▶ **TASK PROMPT**: From the entries below, report how many lines contain the string "another". Only the number is wanted.

Top of SOURCE RECORDS

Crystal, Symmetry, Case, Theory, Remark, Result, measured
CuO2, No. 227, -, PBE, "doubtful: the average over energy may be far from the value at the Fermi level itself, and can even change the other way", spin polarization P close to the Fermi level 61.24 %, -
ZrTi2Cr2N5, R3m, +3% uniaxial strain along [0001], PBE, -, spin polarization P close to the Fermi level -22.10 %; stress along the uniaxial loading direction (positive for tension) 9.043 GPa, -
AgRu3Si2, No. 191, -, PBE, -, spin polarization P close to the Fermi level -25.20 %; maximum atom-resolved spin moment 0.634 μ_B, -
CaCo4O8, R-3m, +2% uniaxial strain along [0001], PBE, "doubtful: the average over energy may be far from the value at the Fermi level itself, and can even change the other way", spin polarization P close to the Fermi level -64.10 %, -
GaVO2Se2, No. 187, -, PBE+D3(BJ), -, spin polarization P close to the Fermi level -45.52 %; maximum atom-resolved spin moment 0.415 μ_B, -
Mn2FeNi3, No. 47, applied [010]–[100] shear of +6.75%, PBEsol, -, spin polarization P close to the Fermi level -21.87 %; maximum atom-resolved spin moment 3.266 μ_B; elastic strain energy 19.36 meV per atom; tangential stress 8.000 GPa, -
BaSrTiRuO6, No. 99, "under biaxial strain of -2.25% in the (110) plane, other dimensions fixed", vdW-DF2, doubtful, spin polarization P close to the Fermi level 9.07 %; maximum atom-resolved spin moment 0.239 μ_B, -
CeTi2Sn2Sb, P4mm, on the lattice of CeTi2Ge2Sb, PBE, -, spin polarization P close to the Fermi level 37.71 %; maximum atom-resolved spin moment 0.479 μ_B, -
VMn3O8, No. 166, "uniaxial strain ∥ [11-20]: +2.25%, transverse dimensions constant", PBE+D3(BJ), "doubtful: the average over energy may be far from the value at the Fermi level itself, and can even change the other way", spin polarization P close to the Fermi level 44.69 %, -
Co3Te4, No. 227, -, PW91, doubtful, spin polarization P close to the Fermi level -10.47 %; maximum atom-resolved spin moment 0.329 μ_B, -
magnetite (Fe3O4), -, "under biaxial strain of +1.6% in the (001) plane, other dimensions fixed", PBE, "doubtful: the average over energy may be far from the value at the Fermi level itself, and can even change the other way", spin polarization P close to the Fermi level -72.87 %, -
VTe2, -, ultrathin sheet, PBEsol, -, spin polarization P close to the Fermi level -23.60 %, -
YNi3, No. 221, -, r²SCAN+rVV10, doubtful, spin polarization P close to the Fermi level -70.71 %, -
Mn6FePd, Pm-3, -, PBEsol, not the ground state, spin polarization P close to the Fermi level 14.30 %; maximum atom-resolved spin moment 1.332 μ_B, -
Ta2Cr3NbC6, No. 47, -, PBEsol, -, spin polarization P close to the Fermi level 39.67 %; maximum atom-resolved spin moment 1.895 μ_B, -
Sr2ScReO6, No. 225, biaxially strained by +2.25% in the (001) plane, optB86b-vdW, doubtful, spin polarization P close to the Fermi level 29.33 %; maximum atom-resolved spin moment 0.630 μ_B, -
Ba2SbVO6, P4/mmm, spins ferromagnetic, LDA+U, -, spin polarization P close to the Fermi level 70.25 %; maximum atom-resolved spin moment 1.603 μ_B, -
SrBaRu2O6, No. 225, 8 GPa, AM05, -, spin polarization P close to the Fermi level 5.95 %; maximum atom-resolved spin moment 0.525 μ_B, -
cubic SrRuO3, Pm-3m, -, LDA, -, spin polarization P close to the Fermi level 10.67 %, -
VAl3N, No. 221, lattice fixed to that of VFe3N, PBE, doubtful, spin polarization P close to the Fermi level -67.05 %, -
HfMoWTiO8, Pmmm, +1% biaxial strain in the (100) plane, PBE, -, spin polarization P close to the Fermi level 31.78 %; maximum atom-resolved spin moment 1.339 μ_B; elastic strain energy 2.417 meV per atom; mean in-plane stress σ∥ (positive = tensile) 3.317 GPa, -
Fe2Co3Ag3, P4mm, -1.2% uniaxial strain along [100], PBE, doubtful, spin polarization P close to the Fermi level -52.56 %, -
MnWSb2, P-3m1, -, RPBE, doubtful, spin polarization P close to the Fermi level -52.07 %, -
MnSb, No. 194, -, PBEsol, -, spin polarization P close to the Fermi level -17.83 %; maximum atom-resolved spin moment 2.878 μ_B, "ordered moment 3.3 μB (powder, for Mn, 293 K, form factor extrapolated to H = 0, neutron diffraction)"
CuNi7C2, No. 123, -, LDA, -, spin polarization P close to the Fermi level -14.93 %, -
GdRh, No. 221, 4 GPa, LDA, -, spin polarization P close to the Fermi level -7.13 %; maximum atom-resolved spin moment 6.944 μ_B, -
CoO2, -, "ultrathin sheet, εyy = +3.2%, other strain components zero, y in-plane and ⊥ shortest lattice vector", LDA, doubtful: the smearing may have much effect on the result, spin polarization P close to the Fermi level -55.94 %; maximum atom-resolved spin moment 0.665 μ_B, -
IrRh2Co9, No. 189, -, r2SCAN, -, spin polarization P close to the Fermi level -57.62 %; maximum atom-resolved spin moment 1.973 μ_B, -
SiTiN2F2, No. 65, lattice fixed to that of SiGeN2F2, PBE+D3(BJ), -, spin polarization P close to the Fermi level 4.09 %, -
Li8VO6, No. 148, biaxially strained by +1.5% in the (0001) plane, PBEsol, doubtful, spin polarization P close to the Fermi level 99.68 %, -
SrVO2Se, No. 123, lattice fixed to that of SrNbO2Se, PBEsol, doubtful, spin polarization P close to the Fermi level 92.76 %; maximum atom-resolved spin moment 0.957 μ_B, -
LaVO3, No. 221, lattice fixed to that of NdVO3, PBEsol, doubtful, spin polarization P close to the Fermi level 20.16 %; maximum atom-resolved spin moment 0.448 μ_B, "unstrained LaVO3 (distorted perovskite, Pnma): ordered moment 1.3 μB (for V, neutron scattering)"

Bottom of SOURCE RECORDS
Top of SOURCE RECORDS

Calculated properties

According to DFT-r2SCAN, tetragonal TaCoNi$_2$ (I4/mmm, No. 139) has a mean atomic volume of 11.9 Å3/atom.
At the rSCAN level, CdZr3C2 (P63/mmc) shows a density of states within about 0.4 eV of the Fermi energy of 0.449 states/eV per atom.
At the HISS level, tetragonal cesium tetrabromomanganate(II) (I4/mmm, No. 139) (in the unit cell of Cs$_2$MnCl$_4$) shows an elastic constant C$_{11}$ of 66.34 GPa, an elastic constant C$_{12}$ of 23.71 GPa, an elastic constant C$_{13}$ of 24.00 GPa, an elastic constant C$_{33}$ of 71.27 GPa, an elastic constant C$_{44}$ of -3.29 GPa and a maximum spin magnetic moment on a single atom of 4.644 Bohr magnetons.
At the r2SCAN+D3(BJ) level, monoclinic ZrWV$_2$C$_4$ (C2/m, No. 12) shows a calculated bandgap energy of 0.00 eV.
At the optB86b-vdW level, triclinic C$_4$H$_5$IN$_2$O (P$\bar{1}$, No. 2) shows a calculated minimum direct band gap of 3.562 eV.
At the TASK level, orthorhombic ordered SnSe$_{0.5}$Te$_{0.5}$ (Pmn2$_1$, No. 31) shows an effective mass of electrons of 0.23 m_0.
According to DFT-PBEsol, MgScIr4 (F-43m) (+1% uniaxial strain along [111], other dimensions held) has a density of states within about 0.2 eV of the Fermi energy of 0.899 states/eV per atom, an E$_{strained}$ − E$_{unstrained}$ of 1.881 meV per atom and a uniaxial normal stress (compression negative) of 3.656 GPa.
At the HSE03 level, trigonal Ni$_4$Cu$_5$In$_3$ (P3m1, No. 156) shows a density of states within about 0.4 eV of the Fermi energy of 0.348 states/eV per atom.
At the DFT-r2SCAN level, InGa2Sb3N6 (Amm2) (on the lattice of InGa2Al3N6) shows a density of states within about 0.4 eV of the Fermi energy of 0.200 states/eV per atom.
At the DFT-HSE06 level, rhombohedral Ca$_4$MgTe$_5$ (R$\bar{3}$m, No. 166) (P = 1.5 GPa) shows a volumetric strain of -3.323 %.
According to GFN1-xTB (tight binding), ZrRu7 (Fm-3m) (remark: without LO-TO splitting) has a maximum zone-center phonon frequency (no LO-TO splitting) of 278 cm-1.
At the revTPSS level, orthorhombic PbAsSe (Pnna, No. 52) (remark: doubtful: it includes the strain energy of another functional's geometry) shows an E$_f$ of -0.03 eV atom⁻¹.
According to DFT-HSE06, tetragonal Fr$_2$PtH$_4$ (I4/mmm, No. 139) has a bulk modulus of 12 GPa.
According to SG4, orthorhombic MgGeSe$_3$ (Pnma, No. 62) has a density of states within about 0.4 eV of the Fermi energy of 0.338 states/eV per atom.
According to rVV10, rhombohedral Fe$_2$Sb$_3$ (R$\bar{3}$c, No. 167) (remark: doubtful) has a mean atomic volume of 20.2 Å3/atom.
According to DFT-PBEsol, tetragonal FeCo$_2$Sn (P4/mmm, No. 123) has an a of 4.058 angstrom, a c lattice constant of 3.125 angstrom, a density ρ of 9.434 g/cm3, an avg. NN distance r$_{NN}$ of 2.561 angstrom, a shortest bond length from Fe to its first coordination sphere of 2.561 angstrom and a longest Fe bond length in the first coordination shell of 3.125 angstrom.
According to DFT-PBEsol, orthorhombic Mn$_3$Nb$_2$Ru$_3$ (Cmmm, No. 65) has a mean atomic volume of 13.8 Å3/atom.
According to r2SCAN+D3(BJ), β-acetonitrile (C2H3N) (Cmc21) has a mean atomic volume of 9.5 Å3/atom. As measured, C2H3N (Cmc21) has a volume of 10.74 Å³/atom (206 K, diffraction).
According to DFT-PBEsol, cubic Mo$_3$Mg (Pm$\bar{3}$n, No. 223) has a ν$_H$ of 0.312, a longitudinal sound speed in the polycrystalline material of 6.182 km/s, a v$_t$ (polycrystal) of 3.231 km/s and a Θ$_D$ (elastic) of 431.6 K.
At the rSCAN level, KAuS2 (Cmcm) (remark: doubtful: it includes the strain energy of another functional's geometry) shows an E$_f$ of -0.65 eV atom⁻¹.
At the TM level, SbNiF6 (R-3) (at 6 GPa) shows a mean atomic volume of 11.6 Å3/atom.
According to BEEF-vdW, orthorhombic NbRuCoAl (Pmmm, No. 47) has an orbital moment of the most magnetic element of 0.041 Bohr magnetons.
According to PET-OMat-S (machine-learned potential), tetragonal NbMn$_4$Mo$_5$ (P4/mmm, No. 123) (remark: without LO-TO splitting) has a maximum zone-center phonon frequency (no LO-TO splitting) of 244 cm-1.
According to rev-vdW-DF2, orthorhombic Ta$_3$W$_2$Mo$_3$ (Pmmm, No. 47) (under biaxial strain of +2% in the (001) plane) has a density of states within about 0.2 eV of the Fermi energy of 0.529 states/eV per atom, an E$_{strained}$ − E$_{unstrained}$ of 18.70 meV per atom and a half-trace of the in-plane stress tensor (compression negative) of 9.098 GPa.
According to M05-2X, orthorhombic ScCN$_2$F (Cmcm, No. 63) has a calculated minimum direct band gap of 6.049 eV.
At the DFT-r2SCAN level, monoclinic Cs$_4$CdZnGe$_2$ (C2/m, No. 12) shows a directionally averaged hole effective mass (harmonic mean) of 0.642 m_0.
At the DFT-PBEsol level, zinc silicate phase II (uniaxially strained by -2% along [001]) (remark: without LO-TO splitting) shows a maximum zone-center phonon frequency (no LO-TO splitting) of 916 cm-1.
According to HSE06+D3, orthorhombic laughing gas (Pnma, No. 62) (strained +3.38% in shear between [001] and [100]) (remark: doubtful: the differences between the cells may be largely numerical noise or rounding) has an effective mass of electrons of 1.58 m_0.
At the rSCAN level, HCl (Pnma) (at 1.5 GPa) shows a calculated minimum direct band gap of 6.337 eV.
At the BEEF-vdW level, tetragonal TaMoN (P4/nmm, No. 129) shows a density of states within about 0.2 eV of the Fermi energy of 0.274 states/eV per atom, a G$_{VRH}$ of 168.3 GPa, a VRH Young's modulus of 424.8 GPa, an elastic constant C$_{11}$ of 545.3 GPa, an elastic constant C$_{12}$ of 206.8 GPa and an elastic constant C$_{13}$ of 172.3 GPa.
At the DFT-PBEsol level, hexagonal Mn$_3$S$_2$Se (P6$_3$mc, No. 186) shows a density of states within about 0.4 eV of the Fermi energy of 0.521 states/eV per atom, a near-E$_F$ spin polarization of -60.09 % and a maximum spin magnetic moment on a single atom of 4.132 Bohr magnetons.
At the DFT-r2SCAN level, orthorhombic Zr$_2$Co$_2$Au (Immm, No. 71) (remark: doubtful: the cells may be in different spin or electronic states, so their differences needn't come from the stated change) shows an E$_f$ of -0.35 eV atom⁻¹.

Bottom of SOURCE RECORDS

▶ **EXERCISE ANSWER**: 2